In South Africa every employed person supports about five other people and the African Global Group has in excess of 4500 employees; resulting in 25000 people being impacted by possible loss of employment

The potential termination of 108 unemployed black youth that are currently on learnerships and internships, who through this initiative are receiving a monthly stipend whilst gaining valuable workplace experience

The devastating ripple effect on suppliers and contractors is unparalleled as the group has in excess of 3100 suppliers; many of whom are small businesses dependent on the work received from the Group.

The 32 Creches in Orange farm that the Group is supporting with early childhood development initiatives and numerous other projects.

As AFRICAN GLOBAL Group of Companies we have been unique in our service offering. We have been leaders in various sectors and contributed to the improvement of service delivery in South Africa. This we did by serving our clients with the best standards and futuristic solutions. We have made a substantial positive contribution in different of society where our teams have operated.

We confirm that nowhere and no one has reported that we have failed to deliver quality service to our clients. We always met/exceeded our client’s expectations.

Credit must go to our outstanding, hardworking and loyal staff who unfortunately, through no fault of their own, face an uncertain future.

Our vision has always been to provide service excellence and in so doing, impact and change the lives of thousands of people, for the better. We have accomplished this, and it is a fact that cannot be refuted.

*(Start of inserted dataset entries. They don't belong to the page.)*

{"formula": "MgBeBN", "sg": "P6_3/mmc", "xc": "DFT-r2SCAN", "crystal density [g/cm³]": 2.89, "E_compound − E_competing phases [meV atom⁻¹]": 41, "cohesion energy [eV/atom]": 4.91, "total DOS at the Fermi energy [per eV per atom]": 0.08}
{"formula": "V4P3N", "sg": "P63/mmc", "xc": "DFT-r2SCAN", "crystal density [g/cm³]": 5.37, "E_compound − E_competing phases [meV atom⁻¹]": 75, "cohesion energy [eV/atom]": 5.16, "total DOS at the Fermi energy [per eV per atom]": 0.45}
{"formula": "V2Be3Zn", "sg": "P63/mmc", "xc": "DFT-PBEsol", "crystal density [g/cm³]": 5.20, "E_compound − E_competing phases [meV atom⁻¹]": 26, "total DOS at the Fermi energy [per eV per atom]": 0.60}
{"formula": "Pd5Cu2In2", "sg": "P4/mmm", "xc": "DFT-r2SCAN", "crystal density [g/cm³]": 10.77, "E_compound − E_competing phases [meV atom⁻¹]": 35, "cohesion energy [eV/atom]": 4.07, "total DOS at the Fermi energy [per eV per atom]": 0.27}
{"formula": "Li2CuO3", "sg": "C2/m", "xc": "r²SCAN+U+rVV10", "crystal density [g/cm³]": 4.23, "E_compound − E_competing phases [meV atom⁻¹]": 88, "total DOS at the Fermi energy [per eV per atom]": 0.31}
{"formula": "NaFePO4", "sg": "Pna21", "experiment": "NaFePO4 (maricite, Pnma): density = 3.66 g/cm³ (measured specific gravity, natural mineral)", "xc": "r²SCAN+U", "crystal density [g/cm³]": 2.90, "E_compound − E_competing phases [meV atom⁻¹]": 41}
{"formula": "SrMg3GeN4", "sg": "P4_2/m", "xc": "DFT-r2SCAN", "crystal density [g/cm³]": 4.10, "E_compound − E_competing phases [meV atom⁻¹]": 7, "cohesion energy [eV/atom]": 4.22}
{"formula": "ZrSnO4", "sg": "Pmn2_1", "xc": "DFT-r2SCAN", "crystal density [g/cm³]": 6.06, "E_compound − E_competing phases [meV atom⁻¹]": 39, "cohesion energy [eV/atom]": 6.15}
{"formula": "Y3RuO6", "sg": "R-3", "xc": "DFT-r2SCAN", "crystal density [g/cm³]": 5.92, "cohesion energy [eV/atom]": 6.71}
{"formula": "Ti2MnNi3Sb3", "sg": "C2", "xc": "DFT-r2SCAN", "crystal density [g/cm³]": 7.41, "E_compound − E_competing phases [meV atom⁻¹]": 12, "cohesion energy [eV/atom]": 4.34, "total DOS at the Fermi energy [per eV per atom]": 0.50}
{"formula": "LaTh3C2As2", "sg": "R-3m", "xc": "DFT-PBEsol", "crystal density [g/cm³]": 9.23, "E_compound − E_competing phases [meV atom⁻¹]": 73, "total DOS at the Fermi energy [per eV per atom]": 0.27}
{"formula": "Sr2RuC18H18Br6", "sg": "P-1", "xc": "r²SCAN+rVV10", "crystal density [g/cm³]": 3.03, "E_compound − E_competing phases [meV atom⁻¹]": 68, "cohesion energy [eV/atom]": 4.86}
{"formula": "MgAgSb", "sg": "F-43m", "xc": "DFT-r2SCAN", "crystal density [g/cm³]": 5.71, "E_compound − E_competing phases [meV atom⁻¹]": 35, "cohesion energy [eV/atom]": 2.63}
{"formula": "AlSiAs", "sg": "Pmn2_1", "xc": "DFT-r2SCAN", "crystal density [g/cm³]": 3.27, "E_compound − E_competing phases [meV atom⁻¹]": 38, "cohesion energy [eV/atom]": 4.09}
{"formula": "La2Ge3Te5Se5", "sg": "Pmn2_1", "xc": "vdW-DF3-opt2", "crystal density [g/cm³]": 6.11, "E_compound − E_competing phases [meV atom⁻¹]": 40, "total DOS at the Fermi energy [per eV per atom]": 0.16}
{"formula": "BaCr2VO6", "sg": "Cmcm", "xc": "r²SCAN+U", "crystal density [g/cm³]": 4.64, "E_compound − E_competing phases [meV atom⁻¹]": 60}
{"formula": "Ba5BiC6H6TeIF10", "sg": "P3", "xc": "rev-vdW-DF2", "crystal density [g/cm³]": 4.68}
{"formula": "BeB4S7", "sg": "Cc", "xc": "DFT-r2SCAN", "crystal density [g/cm³]": 2.68, "cohesion energy [eV/atom]": 4.65}
{"formula": "zinc germanium arsenide (ZnGeAs2)", "sg": "P-4m2", "experiment": "ZnGeAs2 (chalcopyrite, I-42d): density = 5.32 g/cm³", "xc": "r²SCAN+rVV10", "crystal density [g/cm³]": 5.37, "E_compound − E_competing phases [meV atom⁻¹]": 27, "cohesion energy [eV/atom]": 3.16, "total DOS at the Fermi energy [per eV per atom]": 0.02}
{"formula": "LiIr2SnGe2", "sg": "P6_3/mmc", "xc": "DFT-PBEsol", "crystal density [g/cm³]": 11.59, "E_compound − E_competing phases [meV atom⁻¹]": 9, "total DOS at the Fermi energy [per eV per atom]": 0.28}
{"formula": "Cs4PrDy2BiS8", "sg": "C2/m", "xc": "DFT-r2SCAN", "crystal density [g/cm³]": 5.03, "E_compound − E_competing phases [meV atom⁻¹]": 4}
{"formula": "Y2Si7O2", "sg": "R-3m", "xc": "DFT-r2SCAN", "crystal density [g/cm³]": 3.32, "E_compound − E_competing phases [meV atom⁻¹]": 39, "cohesion energy [eV/atom]": 5.49}
{"formula": "Cs5NiO2(O2)2", "sg": "P-1", "xc": "r²SCAN+U", "crystal density [g/cm³]": 4.56, "E_compound − E_competing phases [meV atom⁻¹]": 12}
{"formula": "ordered K1.5Na0.5MgSiO4", "sg": "Pc", "xc": "r²SCAN+rVV10", "crystal density [g/cm³]": 2.83, "E_compound − E_competing phases [meV atom⁻¹]": 2, "cohesion energy [eV/atom]": 5.20}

This work will forever remain and will not go unnoticed as an indelible legacy transforming lives for the better.

As the current leadership of AFRICAN GLOBAL, we abide in the knowledge that during this process of liquidation, many lives will continue to be transformed for the better and that as we move forward, we will witness yet the dawn of a new era.

We furthermore wish to take this opportunity to thank all our stakeholders for the invaluable journey, experiences, memories and a purpose driven future ahead.

In conclusion, we focus on the future and move forward in the knowledge that as a society, we will all continue to build a better future for all.

Note that this does not affect current operations and staff remain employed and we go about with our work till informed otherwise

Please be advised that as of today, directors and employees of African Global Operations will not be making any further public statements.”

UPDATE: Bosasa’s statement added 10:12 on February 18.